Toby Cubitt (University College London)
Quantum Summer Cluster Workshop

Finding ground states of quantum many-body systems is one of the most important---and one of the most notoriously difficult---problems in physics, both in scientific research and in practical applications. Indeed, we know from a complexity-theoretic perspective that all methods (quantum or classical) must necessarily fail to find the ground state efficiently in general. The ground state energy problem is already NP-hard even for classical, frustration-free, local Hamiltonians with constant spectral gap. For general quantum Hamiltonians, the problem becomes QMA-hard.

Nonetheless, as ground state problems are of such importance, and classical algorithms are often successful despite the theoretical exponential worst-case complexity, a number of quantum algorithms for the ground state problem have been proposed and studied. From quantum phase estimation-based methods, to adiabatic state preparation, to dissipative state engineering, to the variation quantum eigensolver (VQE), to quantum/probabilistic imaginary-time evolution (QITE/PITE).

Dissipative state engineering was first introduced in 2009 by Verstraete, Cirac and Wolf and by Kraus et al. However, it only works for the restricted class of frustration-free Hamiltonians.

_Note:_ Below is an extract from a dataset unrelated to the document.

gas-phase reaction SeMe(NiPr2) → SeMe + NiPr2; ωB97M(2)//PBE0-D3(BJ) (remark: not checked against measurements); bond dissociation enthalpy (BDE) at 298 K: 202.5 kJ/mol
amorphous Si3N4 with 4.3 NH2 and 4.3 NH per nm², methoxo(methyl)bis(methylcyclopentadienyl)hafnium adsorbed on a full inhibitor layer of acetylacetone (enol) (bound by Hacac + NH2* → C5H7O2* + NH3; 3.4 per nm²), less one molecule per cell,, 1.16 nm² cell; transition-state theory on ωB97M-V//r²SCAN+rVV10 (remark: not checked against measurements; one patch of a glass that a learned potential made; the slab has a lower form; with estimated vibrations); Arrhenius desorption activation energy of the intact molecule at 250 °C: 0.98 eV; log10 k_des (k_des in s⁻¹) for desorption of the intact molecule at 150 °C: 7.1; log10 k_des (k_des in s⁻¹) for desorption of the intact molecule at 250 °C: 9.3; log10 k_des (k_des in s⁻¹) for desorption of the intact molecule at 350 °C: 10.8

In this talk, I will show how to construct a dissipative state preparation dynamics that provably produces the correct ground state for arbitrary Hamiltonians, including frustrated ones. This leads to a new quantum algorithm for preparing ground states: the Dissipative Quantum Eigensolver (DQE). DQE has a number of interesting advantages over previous ground state preparation algorithms:


The entire algorithm consists simply of iterating the same set of simple local measurements repeatedly.
The expected overlap with the ground state increases monotonically with the length of time this process is allowed to run.
It converges to the ground state subspace unconditionally, without any assumptions on or prior information about the Hamiltonian (such as spectral gap or ground state energy bound).
The algorithm does not require any variational optimisation over parameters.
It is often able to find the ground state in low circuit depth in practice.
It has a simple implementation on certain types of quantum hardware, in particular photonic quantum computers.
It is immune to errors in the initial state.
It is inherently fault-resilient, without incurring any fault-tolerance overhead. I.e.\ not only is it resilient to errors on the quantum state, but also to faulty implementations of the algorithm itself; the overlap of the output with the ground state subspace degrades smoothly with the error rate, independent of the total run-time.
I give a mathematically rigorous analysis of the DQE algorithm and proofs of all the above properties, using non-commutative generalisations of methods from classical probability theory.